Noblesse Oblige


I listened to the ridiculous old booby Lord John Prescott give evidence to the Leveson Inquiry yesterday.

If LJP's not the most inarticulate man in Britain - I'll swear I'll hop on one leg all the way to Motherwell Civic Centre - and back.

As far as I can gather - and I listened very attentively - old Two Jags thinks he is the victim of a terrible conspiracy.

Because his name appears on a list drawn up in 2006 by a private investigator - Glenn Mulcaire - working for News International.

But you can see why the deputy Prime Minister of the day was of interest to the press - because he was  conducting a clandestine affair with a junior civil servant - his diary  secretary at the time, Tracey Temple.

So why wouldn't the media want to expose the old goat?

Because there was a good argument for sacking the deputy PM - for mixing together his professional and personal lives - though what the much younger woman saw in  the now 73-year-old Lord Prescott is anyone's guess.
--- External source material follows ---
- tetragonal LiOH(001) on top of tetragonal ScVO$_4$(110): ML-r²SCAN+rVV10 with HSE06 band edges valence offset (film less substrate) 1.78 eV
- TaScO$_4$ (C2/c), (010) surface plane: ML-r2SCAN ionization potential 8.18 eV
- Zn$_2$NiFe (I4/mmm): ML-r2SCAN plasma frequency 5.58 eV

In any event Lord Prescott has now received a £40,000 settlement from News International - without producing a shred of evidence to show that he suffered any actual harm or financial loss.

At one point in his evidence Lord Prescott said he did not use the voicemail on his mobile phone - because "it means you have got to reply to them if they leave a message".
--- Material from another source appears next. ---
ML-r²SCAN gives Sr<sub>2</sub>Ca<sub>17</sub>Cu<sub>7</sub>Si<sub>4</sub>Ge<sub>3</sub> (space group R-3m, no. 166) a daylight through a 10 nm film of 32.9 %.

{"compound": "monolayer GaS on TiN(100)", "method": "ML-r2SCAN+rVV10 with HSE06 band edges", "remark": "this method failed a lab check", "n-type barrier height [eV]": 0.23}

Exactly, that's the whole point of having a mobile phone with a messaging service - so that government colleagues can contact you and get you to ring back if necessary - in the event of some urgent official business.

So it's pretty unebelievable that a person in high public office like the deputy Prime Minister - could be out of reach for long periods - unless it was inconvenient to be contactable in the first place of course.
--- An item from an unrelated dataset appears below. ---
Compound, Functional, Remark, Estimated Tauc band gap [eV]
glassy titanium gallium oxynitride (Ti0.89Ga0.11O0.952N0.662), ML-r²SCAN with HSE06's shift, a learned potential made the glass; this method failed a lab check, 3.00
glassy Al0.34Zr0.33Ge0.33O1.83, ML-r²SCAN with HSE06's shift, a learned potential made the glass; this method failed a lab check, 5.25
glassy Y0.43Ca0.4S0.17, ML-r²SCAN with HSE06's shift, a learned potential made the glass; this method failed a lab check, 2.42
glassy strontium lanthanum silicon oxynitride (Sr0.39La0.34Si0.27O0.926N0.343), ML-r²SCAN with HSE06's shift, a learned potential made the glass; this method failed a lab check, 3.51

Nowadays Prescott is treated a minor TV celebrity - he pops up absolutely everywhere - like a Labour version of the former Tory minister - Ann Widdecombe.

Someone told me LJP appeared in Hello Magazine a while back - which ran a big feature on LJP's big house in Hull - under the grand title 'Prescott's Castle' would you believe.

But I'm drawing a clear line in the sand.

If old Two Jags appears on the next series of Strictly Come Dancing, then that's it - I'm definitely asking for my licence fee back.